A Land Worth Dying For…
SOMEWHERE IN THE LOWER BIG BEND:
“It’s a grand country, boys, and it’s land worth dying for.”
Those words from my fourth book came to mind as I stood here, a long way from most anything else other than miles upon miles of a rugged, some would say inhospitable land.
They say that man is born to wander and he often wanders in search of a home, a place in this world to belong. I reckon so, as my own family wandered half way across a continent before finding soil that filled their spirit with a special sort of feeling, even reverence.
Back then it was called ‘Tejas’ and like so many others before and since, we really weren’t supposed to be there either.
Now, I’m not talking about a house in a sprawling subdivision or an apartment about the size of a postage stamp placed in a crowded city, but rather dirt and rock and mountains and desert, crowned by a crystal blue sky and framed by God Almighty Himself.
Those things are fine for other folks, because that is their inclination and where they really want to be. Or at least I hope so, because life is far too brief for it to be otherwise.
But for the ones who came before, the ones whose blood flows in my veins, the dreams of a place to belong meant an empty land, devoid of much concerning the touch of man. When they crossed the Red in the mid-1810s, that need kept them wandering through spots now known as Bonham, Nacogdoches, Atascosa County and Carrizo Springs.
Some stayed because that land suited them and some went on, still searching.
As best as anyone can tell, some of my ancestors finally wandered into what is now Alpine in the 1870s. ‘Course this was before there was any sort of town, just a basin with good water and grass up to a horse’s belly. Taking advantage of both with the herd they were pushing, they continued down the Chihuahua Trail.
But those mountains and plenty of wild country continually preyed on their minds, and by the early 1880s some of our clan had moved out to stay.
Others followed on occasion and though they may have gone on to someplace else as part of their own wanderings, the Big Bend remained the home of their collective hearts. I know this, because I have heard them say as much on what was practically their death beds.

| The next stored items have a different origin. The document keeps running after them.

{"formula": "Li4Ni3Mn3Sb2O16", "sg": "Cm", "xc": "ML-r²SCAN+U, with HSE06's ε∞", "ε(0)": 10.9}
{"formula": "Sr2Au3Ga4Bi", "sg": "P-4m2", "xc": "ML-DFT (r2SCAN)", "plasma energy [eV]": 4.36}
{"formula": "NbPt2Cr", "sg": "Cmmm", "case": "(151) face", "xc": "an ML model of the study of adsorption in HSE06 (starting from r²SCAN's structures)", "E_ads of CO (HSE06) [eV]": -1.91}
{"formula": "Ru(0001) on HfSi2(111) (C49 structure)", "xc": "ML-r²SCAN+rVV10", "remark": "this method failed a lab check", "separation work [J/m2]": 4.33}
{"formula": "Mg2Ni2Si", "sg": "C2/c", "case": "(100) face", "xc": "ML-DFT (r2SCAN)", "vacuum work function [eV]": 3.83}
{"formula": "Ag9Bi5Te3Se9", "sg": "P1", "xc": "ML-DFT (r2SCAN)", "K_0 [GPa]": 34.9}
{"formula": "PdGa15As15I", "sg": "Cm", "case": "(310) surface", "xc": "ML-DFT (r2SCAN)", "surface energy per unit area [J/m2]": 0.62}
{"formula": "PdSe2 monolayer supported on TaC(100)", "xc": "ML-r²SCAN+rVV10", "unrelaxed work of separation W_sep [J/m2]": 1.49}
{"formula": "amorphous SiO2/HfO2 with a mixed-oxide dipole layer (75% Ce, 25% Nb)", "xc": "ML-DFT (r2SCAN)", "remark": "a learned potential made the glass; this method failed a lab check; the HfO2 is largely crystalline", "threshold voltage shift [V]": -0.467}
{"formula": "ErS on Si(110), with segregated C", "xc": "ML-r²SCAN with HSE06 band edges", "remark": "this method failed a lab check; 4f levels left out", "Schottky barrier Φ_n [eV]": 0.69}
{"formula": "HfTiN2Br2", "sg": "Pmm2", "xc": "ML-r²SCAN+rVV10", "K_0 [GPa]": 45.9}
{"formula": "Ta3V4Se2", "sg": "C2/m", "xc": "ML-r²SCAN+rVV10, quasi-harmonic to first order", "r2SCAN-calculated average linear thermal expansivity at T = 300 K [10⁻⁶/K]": 8.2}
{"formula": "AlTaO4", "sg": "Pbcn", "case": "Pt_Ta", "xc": "ML-DD-RSH-CAM", "remark": "further charges may be stable", "(0/+) thermodynamic transition level above the valence band edge [eV]": 1.18}
{"formula": "Os(0001) on top of TiSi-terminated Mn5Si3-structured Ti5Si3(10−11)", "xc": "ML-r²SCAN+rVV10", "remark": "this method failed a lab check", "separation work [J/m2]": 4.60}
{"formula": "InAs", "sg": "F-43m", "case": "As migration by the interstitial mechanism, path: the easiest", "xc": "ML-r²SCAN+rVV10 on a learned potential's paths", "activation energy for migration [eV]": 0.34}
{"formula": "CaCrGe2O6", "sg": "C2/c", "xc": "ML-r²SCAN+U and HSE06", "ε(0)": 9.7}
{"formula": "tetragonal Ca4P2O(101) on top of trigonal La2O3(0001)", "xc": "ML-r²SCAN+rVV10 with HSE06 band edges", "VBO (Ca4P2O − La2O3) [eV]": 2.73}
{"formula": "amorphous Fe23Ge8Se48Te21", "xc": "ML-r²SCAN+rVV10", "remark": "a learned potential made the glass", "Young's modulus [GPa]": 22.8}
{"formula": "Al0.6875Ga0.3125P/In0.375Al0.5625Ga0.0625P on AlAs(110)", "xc": "ML-HSE06+SOC", "remark": "this method failed a lab check", "CBO (In0.375Al0.5625Ga0.0625P − Al0.6875Ga0.3125P) [eV]": 0.17}
{"formula": "CsYRu(CN)6", "sg": "F-43m", "case": "(110) surface", "xc": "ML-DFT (r2SCAN)", "surface energy per unit area [J/m2]": 0.72}
{"formula": "a-Zr0.7Lu0.3O1.13N0.48/4H-SiC interface", "xc": "ML-r²SCAN with hybrid band edges", "remark": "a learned potential made the glass; this method failed a lab check", "conduction band offset (CBO, Zr0.7Lu0.3O1.13N0.48 minus 4H-SiC) [eV]": -0.27}
{"formula": "Ba2Ag4Zn3Sn", "sg": "P-4m2", "xc": "ML-DFT (r2SCAN)", "plasma energy [eV]": 3.78}
{"formula": "Sr8Ca8Si7RuO32", "sg": "P1", "xc": "ML-DFT (r2SCAN)", "r2SCAN high-frequency relative permittivity": 3.23}
{"formula": "InP(100)/Zr3In interface", "xc": "ML-r²SCAN with HSE06 band edges", "remark": "this method failed a lab check", "Schottky barrier Φ_n [eV]": 0.23}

AuBSe2 (#1) by ML-r2SCAN+rVV10 shifted to the HSE06 gap => optical constant n at 589 nm 3.24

# Values estimated by a neural network for known or invented materials (not simulated directly)

With ML-r²SCAN, we obtain for the amorphous SiO2/HfO2 interface modified by an oxide layer of 75 at.% Sn and 25 at.% Tl on a cation basis (remark: a learned potential made the glass; this method failed a lab check; the HfO2 is largely crystalline) a change in threshold voltage of -0.335 V.
With ML-r²SCAN+rVV10, we obtain for monolayer PdS2 on Ir(111) an unrelaxed work of adhesion of 1.95 J/m².
Calculations on the GaAs0.375P0.625/Si0.15625Ge0.84375 heterojunction grown on GaAs(110) with ML-HSE06+SOC (remark: this method failed a lab check) yield a hole barrier from GaAs0.375P0.625 into Si0.15625Ge0.84375 of -0.67 eV.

These thoughts rushed through my mind like a flash flood filling a dry creek bed after a big rain. My eyes and more importantly my soul danced with pure joy as I stared across what you see in the photograph, hard against the park boundary at the foot of Little Christmas Mountain.
Then I saddled up my pack again and pushed on. It was a long way back to where I started on that morning, but each step taken was more than worth the effort.
After all, the hard work had already been done. Those who had come before accomplished such in finding a home for me.
What an incredible blessing, and one to always be grateful for.